The piece was published as part of the Racism by Context collection with Oxford Academic Press. The media, entertainment and sport section of Racism by Context was edited by Dr. Janelle Joseph and Dr. Shakuntala Banaji.
Here is the abstract:
This paper analyses the representation of Nathan Shelley, a central racialized character in the Emmy-award winning television series Ted Lasso who becomes an assistant coach of AFC Richmond after being discovered by the show’s protagonist, Ted, but later betrays his mentor. It argues that Ted Lasso reproduces stereotypically gendered understandings of Muslim identity by portraying Nate’s character through a form of ambivalent masculinity and inept heterosexuality that reinforces Orientalist conceptions of Muslim—and ‘Muslim-looking’—men. These portrayals of Nate, and his eventual villainous turn, mirrors racialized understandings of Muslim radicalization in the post-9/11 era involving the construction of Muslim-looking subjects (but mostly men) as inherently suspicious. As such, Nate’s ambiguous Brownness and the show’s colour-blind writing of his character’s backstory combine to construct him as a vulnerable but risky subject whose proper development is dependent on Ted Lasso’s white protagonists.
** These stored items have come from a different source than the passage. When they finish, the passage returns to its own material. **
Surrogate-model predictions

compound & theory & remark & work of separation [J/m²] \\
\hline
Ag (111) [Fm$\bar{3}$m] on top of AgScO$_{2}$ (0001) [R$\bar{3}$m] & ML-estimated r²SCAN+rVV10 & this method failed a lab check: work of separation & 1.7 \\
Fm-3m Pt(110) on R32 Ni3Se2(10-11) & ML-estimated r²SCAN+rVV10 & - & 2.4 \\
Pm-3m KMgH3(110) on Cmc21 HfGeTe4(010) & ML-estimated r²SCAN+rVV10 & - & 0.5 \\
Sn (100)–Sr-terminated SrHfO$_{3}$ (010) interface & ML-estimated r²SCAN+rVV10 & this method failed a lab check: a work of adhesion's change between two substrates & 0.7 \\
LaMg$_{2}$ (100) [Fd$\bar{3}$m] on top of ZnAl$_{2}$Te$_{4}$ (100) [I$\bar{4}$] & ML-estimated r²SCAN+rVV10 & this method failed a lab check: work of separation & 1.6 \\
Al (110) [Fm$\bar{3}$m] on top of SrGa$_{4}$ (112) [I4/mmm] & ML-estimated r²SCAN+rVV10 & - & 1.3 \\
TaB$_{2}$ (10$\bar{1}$1) [P6/mmm] on top of LiI (100) [Fm$\bar{3}$m] & ML-estimated r²SCAN+rVV10 & this method failed a lab check: work of separation & 0.6 \\
Tc (0001) [P6$_{3}$/mmc] on top of ZnF$_{2}$ (100) [P4$_{2}$/mnm] & ML-estimated r²SCAN+rVV10 & this method failed a lab check: work of separation & 1 \\
Cd (10$\bar{1}$0) [P6$_{3}$/mmc] on top of ZrTe (10$\bar{1}$0) [P$\bar{6}$m2] & ML-estimated r²SCAN+rVV10 & - & 0.6 \\
FeNi (001) [P4/mmm] on top of Ti$_{3}$AlC (100) [Pm$\bar{3}$m] & ML-estimated r²SCAN+rVV10 & - & 3.8 \\
Cs$_{2}$HgO$_{2}$ (101) [I4/mmm] on top of SrCuAs (11$\bar{2}$0) [P6$_{3}$/mmc] & ML-estimated r²SCAN+rVV10 & - & 0.9 \\
Ir$_{2}$Si (100) [Pnma] on top of Bi$_{2}$O$_{3}$ (10$\bar{1}$) [P2$_{1}$/c] & ML-estimated r²SCAN+rVV10 & this method failed a lab check: work of separation & 1.1 \\
Im-3m Mo(100) on F-43m BeTe(110) & ML-estimated r²SCAN+rVV10 & this method failed a lab check: work of separation & 2.3 \\
I4/mcm W5Si3(110) on Pm-3m ScAl3(110) & ML-estimated r²SCAN+rVV10 & - & 3.2 \\
TaRu (101) [P4/mmm] on top of CsF (100) [Fm$\bar{3}$m] & ML-estimated r²SCAN+rVV10 & this method failed a lab check: work of separation & 1.1 \\
BiTi$_{8}$O$_{7}$ (010) [Cmmm] on top of W (100) [Im$\bar{3}$m] & ML-estimated r²SCAN+rVV10 & - & 4.1 \\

The show’s racial boundaries produced in Nate’s character arc, which reproduce colonial logics, draw civilizational differences between Westerners and development subjects, the latter of whom require intervention and modernization within the Western world. At the same time, this character arc amplifies Western anxieties about the ‘inherent’ riskiness of Brown, Muslim-looking men in the post-9/11 era. As such, this analysis of Nate unsettles Ted Lasso and casts a shadow over its progressive, ‘feel-good’ message of hope and optimism by demonstrating how the show promotes a racialized construction of Nate as an emasculated, dangerous, and ahistorical subject.